Task set
**A)** Decide whether each of these statements agrees with the text on the size of Ramaphosa's cabinet, answering yes or no and quoting the words that settle it: (i) Small government is a concept found more often in advanced economies. (ii) Ramaphosa made his cabinet known on a Monday morning. (iii) Choosing the members of the cabinet is a matter for the president.
**B)** List every person whose first name and surname both appear in the text on the size of Ramaphosa's cabinet, including its captions and image credit, and give each person once.
**C)** According to the text on the size of Ramaphosa's cabinet, where did the 2017 ANC elective conference take place?

Extract provided
---------------

DA leader Mmusi Maimane alongside Solly Msimanga.
DA leader Mmusi Maimane alongside Solly Msimanga.
Image: Thapelo Morebudi/The Sunday Times

Sometimes, in sittings during the fourth or fifth administrations, the DA expressed its preference, should it ever be elected to govern, advocating for a leaner cabinet.

A governance system housed in liberalism and advocated for more vigorously by conservatives across the international political economy.

When Mmusi Maimane stated over and over during the past two administrations that the cabinet was bloated, he was articulating an ideological view his party holds.

As President Cyril Ramaphosa came into power as president, following his narrow victory at the 2017 ANC elective conference at Nasrec, and the recalling of former president Jacob Zuma, the idea of a small cabinet manifested in news media about the new dawn. It gained traction.

By May 8 general elections, this ideological concept was ubiquitous.

The diffusion of the idea of a small cabinet was propelled by an explanation advanced by opposition politicians that the bloated Zuma government was expensive to run and Zuma brought in so many ministers because it was a patronage line through which the comrades in the party were paid back for their roles in propelling the then incumbent to the high office.

This explanation may hold some truth, but at the scale that it is suggested, it is preposterous.

The concept of small government is more common in advanced economies.

The concept of a developmental state is one in which the state plays an active role in finding growth and social development.

The reason it was hard for Ramaphosa to live up to the expectation of a cabinet constituted by only 25 ministers is that public opinion, planted by the opposition, was difficult to achieve because Ramaphosa leads a developmental state where all those portfolios, including one on women, are relevant for a state such as SA.

Many of these portfolios speak to both economic and social priorities for an African economy that should encourage economic growth and social development by playing an active role.

Opposition parties successfully packaged an ideological solution and labelled it as economic logic by making it seem as if a small government or lean cabinet was the panacea for economic problems in SA. In essence, these parties wished to pull the ANC to the right of itself so that their own ideological goals can manifest in the political discourse without winning the elections and implementing those themselves.

On Wednesday night, Ramaphosa announced his cabinet, which is as lean as he could get it to be, only for many opposition politicians to express their unhappiness for not making it even leaner, by cutting it to 25 ministers.

The president merged some departments to cut the cabinet down to 28 ministers, from a bloated 36 that was inherited.

Corruption that is being dealt with through many commissions and public protector reports also emboldened opposition politicians to make statements that amounted to telling the president who to select or who not to select for his cabinet.

Appointments to cabinet are the president's prerogative and one would think he does so to advance progress in the country, including staying firm on the political ideology that won the minds and hearts of voters who gave the ANC a mandate through the ballot on May 8.

---------------

Information provided
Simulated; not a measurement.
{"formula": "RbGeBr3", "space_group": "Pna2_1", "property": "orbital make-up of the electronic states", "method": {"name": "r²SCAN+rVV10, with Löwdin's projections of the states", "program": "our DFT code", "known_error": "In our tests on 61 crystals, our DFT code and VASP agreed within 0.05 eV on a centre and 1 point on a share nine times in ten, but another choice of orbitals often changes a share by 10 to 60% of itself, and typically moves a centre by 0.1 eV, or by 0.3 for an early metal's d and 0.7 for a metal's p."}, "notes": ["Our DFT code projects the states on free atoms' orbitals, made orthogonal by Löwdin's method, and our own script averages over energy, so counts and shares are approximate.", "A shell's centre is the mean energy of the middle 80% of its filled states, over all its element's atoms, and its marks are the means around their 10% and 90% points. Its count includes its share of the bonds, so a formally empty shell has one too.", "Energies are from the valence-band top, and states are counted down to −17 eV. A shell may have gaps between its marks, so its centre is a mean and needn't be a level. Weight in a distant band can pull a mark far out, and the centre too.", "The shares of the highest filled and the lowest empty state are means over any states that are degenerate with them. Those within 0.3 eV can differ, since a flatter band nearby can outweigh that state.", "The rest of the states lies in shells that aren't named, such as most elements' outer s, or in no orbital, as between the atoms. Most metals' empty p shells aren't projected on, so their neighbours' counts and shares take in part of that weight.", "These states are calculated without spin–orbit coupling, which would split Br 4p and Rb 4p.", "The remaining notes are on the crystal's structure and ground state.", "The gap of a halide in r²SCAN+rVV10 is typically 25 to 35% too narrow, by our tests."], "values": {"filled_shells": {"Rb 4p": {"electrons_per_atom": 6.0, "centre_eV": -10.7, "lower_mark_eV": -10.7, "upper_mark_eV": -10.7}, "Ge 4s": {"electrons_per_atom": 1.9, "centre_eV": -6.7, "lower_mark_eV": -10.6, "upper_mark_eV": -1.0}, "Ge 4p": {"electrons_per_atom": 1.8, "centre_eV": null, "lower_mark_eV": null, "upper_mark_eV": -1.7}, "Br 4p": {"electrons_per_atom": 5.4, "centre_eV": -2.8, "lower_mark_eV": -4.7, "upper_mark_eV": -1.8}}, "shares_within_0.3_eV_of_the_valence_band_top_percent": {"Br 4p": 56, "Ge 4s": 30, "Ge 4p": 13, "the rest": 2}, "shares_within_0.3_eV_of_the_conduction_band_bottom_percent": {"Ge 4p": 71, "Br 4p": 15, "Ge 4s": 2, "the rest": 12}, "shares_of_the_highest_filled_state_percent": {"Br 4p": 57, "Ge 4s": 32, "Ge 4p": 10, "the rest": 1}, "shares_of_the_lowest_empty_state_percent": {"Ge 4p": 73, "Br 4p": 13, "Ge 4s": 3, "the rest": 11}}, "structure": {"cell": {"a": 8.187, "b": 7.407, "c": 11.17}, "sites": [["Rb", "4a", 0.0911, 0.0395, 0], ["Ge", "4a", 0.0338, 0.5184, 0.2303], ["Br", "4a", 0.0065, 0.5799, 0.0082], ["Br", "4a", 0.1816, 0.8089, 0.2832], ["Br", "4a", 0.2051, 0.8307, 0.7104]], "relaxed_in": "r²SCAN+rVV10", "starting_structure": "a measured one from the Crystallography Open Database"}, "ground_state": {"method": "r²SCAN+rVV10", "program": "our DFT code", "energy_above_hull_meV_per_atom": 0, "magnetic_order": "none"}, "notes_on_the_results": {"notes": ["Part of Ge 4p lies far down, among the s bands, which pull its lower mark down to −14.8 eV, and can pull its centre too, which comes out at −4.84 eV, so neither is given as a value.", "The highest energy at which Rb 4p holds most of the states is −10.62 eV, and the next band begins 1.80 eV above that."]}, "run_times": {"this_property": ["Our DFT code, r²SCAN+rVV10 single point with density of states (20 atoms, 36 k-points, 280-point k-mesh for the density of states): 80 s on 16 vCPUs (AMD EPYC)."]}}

---------------

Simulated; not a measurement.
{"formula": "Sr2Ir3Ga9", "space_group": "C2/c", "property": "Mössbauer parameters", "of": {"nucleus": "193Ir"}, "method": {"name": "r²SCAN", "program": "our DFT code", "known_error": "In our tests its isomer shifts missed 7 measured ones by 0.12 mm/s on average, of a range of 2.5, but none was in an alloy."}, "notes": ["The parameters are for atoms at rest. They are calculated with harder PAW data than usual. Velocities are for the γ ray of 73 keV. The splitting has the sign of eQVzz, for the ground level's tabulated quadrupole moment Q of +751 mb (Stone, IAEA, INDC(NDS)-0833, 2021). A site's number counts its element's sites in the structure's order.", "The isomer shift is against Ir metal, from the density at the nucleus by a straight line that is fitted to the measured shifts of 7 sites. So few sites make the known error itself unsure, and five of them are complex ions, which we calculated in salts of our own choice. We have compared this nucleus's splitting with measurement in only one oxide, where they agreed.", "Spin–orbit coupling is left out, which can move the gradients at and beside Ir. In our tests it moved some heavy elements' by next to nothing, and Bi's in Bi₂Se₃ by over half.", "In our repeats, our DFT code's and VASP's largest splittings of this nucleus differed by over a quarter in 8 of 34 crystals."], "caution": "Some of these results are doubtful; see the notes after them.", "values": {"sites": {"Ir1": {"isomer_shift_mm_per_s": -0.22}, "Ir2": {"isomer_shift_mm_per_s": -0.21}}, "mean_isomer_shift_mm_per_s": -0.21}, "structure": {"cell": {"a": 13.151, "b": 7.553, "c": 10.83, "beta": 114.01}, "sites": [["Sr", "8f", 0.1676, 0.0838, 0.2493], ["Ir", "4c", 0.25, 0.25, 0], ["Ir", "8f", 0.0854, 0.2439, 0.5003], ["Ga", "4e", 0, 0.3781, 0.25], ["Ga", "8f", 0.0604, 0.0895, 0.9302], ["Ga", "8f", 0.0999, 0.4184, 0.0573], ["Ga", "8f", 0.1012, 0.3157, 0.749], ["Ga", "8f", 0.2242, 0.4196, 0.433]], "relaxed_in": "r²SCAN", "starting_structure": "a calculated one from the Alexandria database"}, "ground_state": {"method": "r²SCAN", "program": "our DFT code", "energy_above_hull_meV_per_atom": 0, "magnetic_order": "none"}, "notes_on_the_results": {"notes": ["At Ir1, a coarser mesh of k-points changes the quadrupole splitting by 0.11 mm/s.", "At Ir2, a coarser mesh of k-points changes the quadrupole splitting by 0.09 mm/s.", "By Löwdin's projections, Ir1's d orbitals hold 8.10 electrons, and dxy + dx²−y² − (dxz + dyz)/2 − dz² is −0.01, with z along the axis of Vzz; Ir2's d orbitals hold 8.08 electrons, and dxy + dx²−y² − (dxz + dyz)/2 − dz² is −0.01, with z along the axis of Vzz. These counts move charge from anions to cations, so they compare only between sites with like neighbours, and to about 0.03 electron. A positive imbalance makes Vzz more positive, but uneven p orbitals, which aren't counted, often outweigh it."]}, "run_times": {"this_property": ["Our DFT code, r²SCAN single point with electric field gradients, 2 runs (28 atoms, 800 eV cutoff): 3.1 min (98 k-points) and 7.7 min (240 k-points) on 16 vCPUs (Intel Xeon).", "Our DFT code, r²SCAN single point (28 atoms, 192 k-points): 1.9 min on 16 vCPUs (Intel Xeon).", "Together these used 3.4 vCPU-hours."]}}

---------------

Responses by task
**A)**
(i) Yes: "The concept of small government is more common in advanced economies."
(ii) No: "On Wednesday night, Ramaphosa announced his cabinet"
(iii) Yes: "Appointments to cabinet are the president's prerogative"

**B)** Mmusi Maimane, Solly Msimanga, Thapelo Morebudi, Cyril Ramaphosa and Jacob Zuma.

**C)** It took place at Nasrec.